TASK —
Each line below from the one containing "modulus 228 GPa |" through the one containing "A: The formation enthalpy is 10.3 eV." is to be given again exactly, and no line outside that span.

**********

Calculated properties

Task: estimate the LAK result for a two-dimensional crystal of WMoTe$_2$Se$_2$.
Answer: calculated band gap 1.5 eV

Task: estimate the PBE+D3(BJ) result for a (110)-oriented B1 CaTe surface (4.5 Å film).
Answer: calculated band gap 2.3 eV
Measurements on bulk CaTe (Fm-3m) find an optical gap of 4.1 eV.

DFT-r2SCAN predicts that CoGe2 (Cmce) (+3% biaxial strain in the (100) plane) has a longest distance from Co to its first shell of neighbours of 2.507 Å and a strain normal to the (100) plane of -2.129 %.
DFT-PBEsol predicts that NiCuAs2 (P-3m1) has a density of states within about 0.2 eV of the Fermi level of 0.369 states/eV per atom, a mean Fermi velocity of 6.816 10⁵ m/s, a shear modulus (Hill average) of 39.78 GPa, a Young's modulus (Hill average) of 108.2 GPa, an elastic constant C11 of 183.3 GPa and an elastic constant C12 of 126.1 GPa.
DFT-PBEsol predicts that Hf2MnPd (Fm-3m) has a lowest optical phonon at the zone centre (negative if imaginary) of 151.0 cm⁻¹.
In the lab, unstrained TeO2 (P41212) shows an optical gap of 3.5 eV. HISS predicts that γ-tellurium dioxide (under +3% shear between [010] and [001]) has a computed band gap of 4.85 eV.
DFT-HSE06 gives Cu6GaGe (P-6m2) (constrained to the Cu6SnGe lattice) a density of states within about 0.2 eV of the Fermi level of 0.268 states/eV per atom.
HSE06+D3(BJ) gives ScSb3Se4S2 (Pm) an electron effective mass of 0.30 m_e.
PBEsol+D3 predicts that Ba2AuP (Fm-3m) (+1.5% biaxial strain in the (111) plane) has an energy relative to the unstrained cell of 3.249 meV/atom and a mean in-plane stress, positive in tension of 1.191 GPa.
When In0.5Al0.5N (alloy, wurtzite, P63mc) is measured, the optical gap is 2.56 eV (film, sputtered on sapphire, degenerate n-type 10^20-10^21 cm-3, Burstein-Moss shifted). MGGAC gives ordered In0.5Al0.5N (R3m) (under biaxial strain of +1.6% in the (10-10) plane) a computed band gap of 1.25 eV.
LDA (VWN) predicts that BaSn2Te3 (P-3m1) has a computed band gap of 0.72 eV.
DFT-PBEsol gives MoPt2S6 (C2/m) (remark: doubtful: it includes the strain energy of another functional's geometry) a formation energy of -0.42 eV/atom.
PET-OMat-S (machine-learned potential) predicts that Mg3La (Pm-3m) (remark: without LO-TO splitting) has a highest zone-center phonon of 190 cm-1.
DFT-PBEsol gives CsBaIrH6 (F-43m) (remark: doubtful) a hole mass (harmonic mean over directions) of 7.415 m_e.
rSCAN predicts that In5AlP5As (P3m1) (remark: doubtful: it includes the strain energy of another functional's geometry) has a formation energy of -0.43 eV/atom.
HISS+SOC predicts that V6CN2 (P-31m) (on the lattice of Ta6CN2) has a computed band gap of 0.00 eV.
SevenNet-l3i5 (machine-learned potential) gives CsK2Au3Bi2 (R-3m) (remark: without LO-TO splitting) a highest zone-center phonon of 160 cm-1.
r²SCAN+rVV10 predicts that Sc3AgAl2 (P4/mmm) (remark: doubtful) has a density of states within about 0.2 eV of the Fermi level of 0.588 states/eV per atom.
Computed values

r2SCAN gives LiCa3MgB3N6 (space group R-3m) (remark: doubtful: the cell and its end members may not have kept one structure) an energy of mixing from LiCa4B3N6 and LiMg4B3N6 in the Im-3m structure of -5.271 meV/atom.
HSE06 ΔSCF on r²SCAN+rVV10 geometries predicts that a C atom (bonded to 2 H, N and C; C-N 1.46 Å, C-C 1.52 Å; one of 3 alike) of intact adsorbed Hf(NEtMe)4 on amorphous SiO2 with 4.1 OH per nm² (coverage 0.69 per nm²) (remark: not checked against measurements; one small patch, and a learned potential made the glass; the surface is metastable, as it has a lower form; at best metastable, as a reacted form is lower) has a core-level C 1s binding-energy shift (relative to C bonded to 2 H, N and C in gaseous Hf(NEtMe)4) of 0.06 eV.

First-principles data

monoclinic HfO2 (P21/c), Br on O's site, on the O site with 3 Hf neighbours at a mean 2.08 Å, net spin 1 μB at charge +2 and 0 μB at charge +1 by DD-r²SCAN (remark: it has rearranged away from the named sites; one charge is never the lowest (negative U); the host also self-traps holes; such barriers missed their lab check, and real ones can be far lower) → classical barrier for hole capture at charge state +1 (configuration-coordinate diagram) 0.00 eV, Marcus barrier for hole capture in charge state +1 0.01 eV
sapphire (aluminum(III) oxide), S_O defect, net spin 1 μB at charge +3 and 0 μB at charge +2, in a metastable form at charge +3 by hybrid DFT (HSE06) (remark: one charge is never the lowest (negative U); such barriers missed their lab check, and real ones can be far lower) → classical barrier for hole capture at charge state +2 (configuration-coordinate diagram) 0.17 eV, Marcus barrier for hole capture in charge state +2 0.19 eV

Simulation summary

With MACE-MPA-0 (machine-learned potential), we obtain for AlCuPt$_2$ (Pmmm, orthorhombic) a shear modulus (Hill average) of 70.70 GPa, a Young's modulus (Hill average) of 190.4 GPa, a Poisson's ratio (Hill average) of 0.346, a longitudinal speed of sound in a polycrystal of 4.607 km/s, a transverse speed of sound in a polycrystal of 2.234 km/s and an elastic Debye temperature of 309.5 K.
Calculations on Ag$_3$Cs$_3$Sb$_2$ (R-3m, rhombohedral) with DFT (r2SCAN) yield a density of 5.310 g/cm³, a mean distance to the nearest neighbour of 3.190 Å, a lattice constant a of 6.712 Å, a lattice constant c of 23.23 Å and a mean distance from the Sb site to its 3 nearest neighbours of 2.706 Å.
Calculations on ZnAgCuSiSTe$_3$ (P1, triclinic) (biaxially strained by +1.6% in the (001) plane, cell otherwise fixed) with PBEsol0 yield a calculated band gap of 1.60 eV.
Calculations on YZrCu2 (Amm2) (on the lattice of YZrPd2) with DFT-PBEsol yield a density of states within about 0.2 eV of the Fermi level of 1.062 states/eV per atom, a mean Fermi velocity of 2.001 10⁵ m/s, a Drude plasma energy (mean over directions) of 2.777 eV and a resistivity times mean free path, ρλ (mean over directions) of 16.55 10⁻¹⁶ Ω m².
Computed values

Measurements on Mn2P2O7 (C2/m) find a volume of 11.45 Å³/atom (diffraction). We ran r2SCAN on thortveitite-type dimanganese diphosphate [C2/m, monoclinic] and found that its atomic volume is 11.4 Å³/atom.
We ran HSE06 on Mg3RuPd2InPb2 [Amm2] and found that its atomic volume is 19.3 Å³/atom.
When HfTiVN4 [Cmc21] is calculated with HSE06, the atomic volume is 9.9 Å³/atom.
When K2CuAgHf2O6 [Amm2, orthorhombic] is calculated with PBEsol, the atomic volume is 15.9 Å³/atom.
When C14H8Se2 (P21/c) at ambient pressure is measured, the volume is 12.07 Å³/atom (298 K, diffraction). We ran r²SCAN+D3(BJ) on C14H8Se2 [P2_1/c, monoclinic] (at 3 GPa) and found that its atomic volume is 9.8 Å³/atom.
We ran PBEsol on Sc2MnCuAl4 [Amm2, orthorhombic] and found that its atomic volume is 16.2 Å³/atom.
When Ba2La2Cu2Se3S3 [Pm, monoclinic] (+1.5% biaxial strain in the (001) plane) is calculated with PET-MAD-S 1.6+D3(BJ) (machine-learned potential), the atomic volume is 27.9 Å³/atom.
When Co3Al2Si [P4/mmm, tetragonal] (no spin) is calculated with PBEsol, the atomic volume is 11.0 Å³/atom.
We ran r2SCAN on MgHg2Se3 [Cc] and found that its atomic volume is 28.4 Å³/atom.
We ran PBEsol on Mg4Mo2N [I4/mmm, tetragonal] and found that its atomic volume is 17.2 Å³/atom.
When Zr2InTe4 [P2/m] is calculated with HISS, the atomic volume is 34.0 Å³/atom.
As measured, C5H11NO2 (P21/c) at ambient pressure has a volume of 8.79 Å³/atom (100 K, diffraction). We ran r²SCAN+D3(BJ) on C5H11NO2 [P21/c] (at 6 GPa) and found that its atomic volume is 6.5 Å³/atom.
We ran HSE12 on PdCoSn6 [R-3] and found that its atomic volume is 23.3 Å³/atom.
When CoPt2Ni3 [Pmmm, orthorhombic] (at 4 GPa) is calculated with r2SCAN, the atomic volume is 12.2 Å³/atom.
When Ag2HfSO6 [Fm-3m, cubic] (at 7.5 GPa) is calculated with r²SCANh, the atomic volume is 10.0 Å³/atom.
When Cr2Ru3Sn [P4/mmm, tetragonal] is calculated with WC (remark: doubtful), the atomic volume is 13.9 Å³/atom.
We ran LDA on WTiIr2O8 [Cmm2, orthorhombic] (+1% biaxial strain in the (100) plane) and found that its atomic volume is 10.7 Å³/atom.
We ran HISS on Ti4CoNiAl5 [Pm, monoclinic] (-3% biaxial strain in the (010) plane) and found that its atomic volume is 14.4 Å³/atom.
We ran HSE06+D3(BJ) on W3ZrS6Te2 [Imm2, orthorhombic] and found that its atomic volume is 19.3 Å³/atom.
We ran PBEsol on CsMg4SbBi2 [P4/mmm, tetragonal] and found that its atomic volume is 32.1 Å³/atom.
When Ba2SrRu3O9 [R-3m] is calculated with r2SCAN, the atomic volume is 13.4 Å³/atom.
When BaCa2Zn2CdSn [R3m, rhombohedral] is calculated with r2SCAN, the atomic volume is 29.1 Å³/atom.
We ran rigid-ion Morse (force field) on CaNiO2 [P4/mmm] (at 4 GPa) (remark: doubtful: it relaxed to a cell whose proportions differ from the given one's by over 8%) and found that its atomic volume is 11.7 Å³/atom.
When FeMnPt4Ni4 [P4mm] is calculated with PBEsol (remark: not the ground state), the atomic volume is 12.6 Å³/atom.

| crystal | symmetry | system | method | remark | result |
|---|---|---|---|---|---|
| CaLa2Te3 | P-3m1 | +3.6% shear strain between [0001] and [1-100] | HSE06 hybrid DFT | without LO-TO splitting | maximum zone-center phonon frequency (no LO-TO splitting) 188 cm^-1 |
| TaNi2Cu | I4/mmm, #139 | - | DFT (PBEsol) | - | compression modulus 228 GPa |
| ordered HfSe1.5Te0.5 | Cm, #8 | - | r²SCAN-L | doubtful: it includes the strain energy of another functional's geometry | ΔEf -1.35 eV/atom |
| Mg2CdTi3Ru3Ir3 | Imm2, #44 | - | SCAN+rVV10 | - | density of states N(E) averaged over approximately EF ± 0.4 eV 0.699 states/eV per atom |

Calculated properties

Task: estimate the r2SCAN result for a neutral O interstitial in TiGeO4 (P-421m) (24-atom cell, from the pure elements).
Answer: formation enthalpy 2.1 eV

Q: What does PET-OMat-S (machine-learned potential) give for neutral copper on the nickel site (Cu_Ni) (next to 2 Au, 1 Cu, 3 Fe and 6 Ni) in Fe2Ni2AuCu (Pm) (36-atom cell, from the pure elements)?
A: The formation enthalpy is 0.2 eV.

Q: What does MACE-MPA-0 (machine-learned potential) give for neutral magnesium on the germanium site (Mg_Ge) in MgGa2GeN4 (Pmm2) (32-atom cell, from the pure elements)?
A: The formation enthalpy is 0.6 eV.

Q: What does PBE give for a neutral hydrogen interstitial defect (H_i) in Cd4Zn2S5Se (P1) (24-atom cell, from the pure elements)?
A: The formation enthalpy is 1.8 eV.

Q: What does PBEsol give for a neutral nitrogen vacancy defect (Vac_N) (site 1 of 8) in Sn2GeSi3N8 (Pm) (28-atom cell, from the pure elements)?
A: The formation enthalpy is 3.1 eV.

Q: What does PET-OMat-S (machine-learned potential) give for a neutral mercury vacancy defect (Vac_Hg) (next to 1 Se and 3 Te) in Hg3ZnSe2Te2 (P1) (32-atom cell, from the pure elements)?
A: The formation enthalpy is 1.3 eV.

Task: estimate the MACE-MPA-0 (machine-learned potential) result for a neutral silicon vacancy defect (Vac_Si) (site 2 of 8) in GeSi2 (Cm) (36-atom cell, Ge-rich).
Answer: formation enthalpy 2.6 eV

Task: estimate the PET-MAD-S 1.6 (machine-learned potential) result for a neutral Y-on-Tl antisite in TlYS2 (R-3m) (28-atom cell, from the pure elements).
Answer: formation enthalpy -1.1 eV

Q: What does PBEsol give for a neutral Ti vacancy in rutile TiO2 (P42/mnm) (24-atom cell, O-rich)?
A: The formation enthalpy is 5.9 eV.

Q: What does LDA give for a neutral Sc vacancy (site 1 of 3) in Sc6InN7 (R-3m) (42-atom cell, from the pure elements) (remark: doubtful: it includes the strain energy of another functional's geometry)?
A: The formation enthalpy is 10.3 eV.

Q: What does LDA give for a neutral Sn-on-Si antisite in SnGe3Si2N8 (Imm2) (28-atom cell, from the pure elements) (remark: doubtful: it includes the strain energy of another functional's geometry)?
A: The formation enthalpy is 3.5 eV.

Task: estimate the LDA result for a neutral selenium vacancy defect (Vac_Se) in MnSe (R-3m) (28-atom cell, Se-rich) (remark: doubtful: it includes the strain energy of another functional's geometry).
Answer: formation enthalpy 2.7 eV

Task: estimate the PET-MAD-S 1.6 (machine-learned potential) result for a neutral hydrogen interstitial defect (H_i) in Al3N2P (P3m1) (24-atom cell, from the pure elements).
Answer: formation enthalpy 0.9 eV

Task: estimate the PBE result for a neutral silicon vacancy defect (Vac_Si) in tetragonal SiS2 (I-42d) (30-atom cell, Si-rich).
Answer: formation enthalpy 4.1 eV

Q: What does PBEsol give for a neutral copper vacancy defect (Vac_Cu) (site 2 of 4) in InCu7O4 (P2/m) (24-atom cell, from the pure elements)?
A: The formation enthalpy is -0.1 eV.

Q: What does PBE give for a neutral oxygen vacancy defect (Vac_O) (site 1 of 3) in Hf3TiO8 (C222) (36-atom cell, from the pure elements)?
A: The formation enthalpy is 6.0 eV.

**********

RESULT OF THE TASK —
| TaNi2Cu | I4/mmm, #139 | - | DFT (PBEsol) | - | compression modulus 228 GPa |
| ordered HfSe1.5Te0.5 | Cm, #8 | - | r²SCAN-L | doubtful: it includes the strain energy of another functional's geometry | ΔEf -1.35 eV/atom |
| Mg2CdTi3Ru3Ir3 | Imm2, #44 | - | SCAN+rVV10 | - | density of states N(E) averaged over approximately EF ± 0.4 eV 0.699 states/eV per atom |

Calculated properties

Task: estimate the r2SCAN result for a neutral O interstitial in TiGeO4 (P-421m) (24-atom cell, from the pure elements).
Answer: formation enthalpy 2.1 eV

Q: What does PET-OMat-S (machine-learned potential) give for neutral copper on the nickel site (Cu_Ni) (next to 2 Au, 1 Cu, 3 Fe and 6 Ni) in Fe2Ni2AuCu (Pm) (36-atom cell, from the pure elements)?
A: The formation enthalpy is 0.2 eV.

Q: What does MACE-MPA-0 (machine-learned potential) give for neutral magnesium on the germanium site (Mg_Ge) in MgGa2GeN4 (Pmm2) (32-atom cell, from the pure elements)?
A: The formation enthalpy is 0.6 eV.

Q: What does PBE give for a neutral hydrogen interstitial defect (H_i) in Cd4Zn2S5Se (P1) (24-atom cell, from the pure elements)?
A: The formation enthalpy is 1.8 eV.

Q: What does PBEsol give for a neutral nitrogen vacancy defect (Vac_N) (site 1 of 8) in Sn2GeSi3N8 (Pm) (28-atom cell, from the pure elements)?
A: The formation enthalpy is 3.1 eV.

Q: What does PET-OMat-S (machine-learned potential) give for a neutral mercury vacancy defect (Vac_Hg) (next to 1 Se and 3 Te) in Hg3ZnSe2Te2 (P1) (32-atom cell, from the pure elements)?
A: The formation enthalpy is 1.3 eV.

Task: estimate the MACE-MPA-0 (machine-learned potential) result for a neutral silicon vacancy defect (Vac_Si) (site 2 of 8) in GeSi2 (Cm) (36-atom cell, Ge-rich).
Answer: formation enthalpy 2.6 eV

Task: estimate the PET-MAD-S 1.6 (machine-learned potential) result for a neutral Y-on-Tl antisite in TlYS2 (R-3m) (28-atom cell, from the pure elements).
Answer: formation enthalpy -1.1 eV

Q: What does PBEsol give for a neutral Ti vacancy in rutile TiO2 (P42/mnm) (24-atom cell, O-rich)?
A: The formation enthalpy is 5.9 eV.

Q: What does LDA give for a neutral Sc vacancy (site 1 of 3) in Sc6InN7 (R-3m) (42-atom cell, from the pure elements) (remark: doubtful: it includes the strain energy of another functional's geometry)?
A: The formation enthalpy is 10.3 eV.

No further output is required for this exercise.